My dad’s stepfather’s brother (following so far?) was the head of Sherry-Lehman Wines in New York, Sam Aaron. I never knew the guy, but Charlie, my dad’s stepdad, always said if I ever needed tickets for the Tonight Show in New York, Sam would get them for me. Today, if you want tickets to see Jay Leno in Burbank on the “Tonight Show,” you write a few weeks in advance and you wait in line all afternoon and you get in—my family has done that.

In the 1960’s, a ticket to Johnny Carson’s show was not to be had—you had to write in a year or more in advance, and waiting in line at Rockefeller Center to go to the 61st floor studio in a crowded elevator…for free, you get what you get.

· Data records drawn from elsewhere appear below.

DFT results

formula  symmetry  theory  result
C14H12Cl2Cu2N6  C2/c  r2SCAN+rVV10  NN C–H separation 1.08 Å; shortest N–N distance 1.31 Å; NN C–N separation 1.36 Å; NN Cu–N separation 1.94 Å; NN Cu–Cl separation 2.36 Å
SrMgPd  Pnma  DFT-r2SCAN  NN Mg–Pd separation 2.77 Å; NN Sr–Pd separation 3.21 Å
cesium sodium lutetium arsenide (Cs2NaLuAs2)  Ibam  r2SCAN+rVV10  NN Lu–As separation 2.77 Å; NN Na–As separation 3.04 Å; NN Cs–As separation 3.72 Å
sodium lithium osmium bromide (NaLiOsBr6)  P-31c  r2SCAN+rVV10  NN Os–Br separation 2.49 Å; NN Li–Br separation 2.67 Å; NN Na–Br separation 2.92 Å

I found out that Eugene McCarthy was going to be on the “Tonight Show with Johnny Carson” in a week, so I called Charlie, who called Sam, and I got my 2 seats and drove to Manhattan from Hartford—3 hours in traffic—and saw my anti-Vietnam War hero tell his tale. For those of us willing to stay up past 11:30 at night, they would see the tape of the show on TV.

He’s still my hero. When Bobby Kennedy finally hitched his campaign wagon to the anti-Vietnam War movement because the handwriting was on the wall, and McCarthy was already embarrassing the hell out of Johnson, the incumbent, McCarthy wouldn’t give in and bow to Kennedy’s campaign. He should have, for the sake of the cause, but he had worked so hard and so long to get out his message, and Kennedy was co-opting that message with his celebrity-candidacy, and McCarthy’s ego wouldn’t cave. Well, no-one’s perfect.

The memories of McCarthy and his campaign seem like yesterday to me. His passing reminds us of his great work, and how much it applies to the events of our time right now.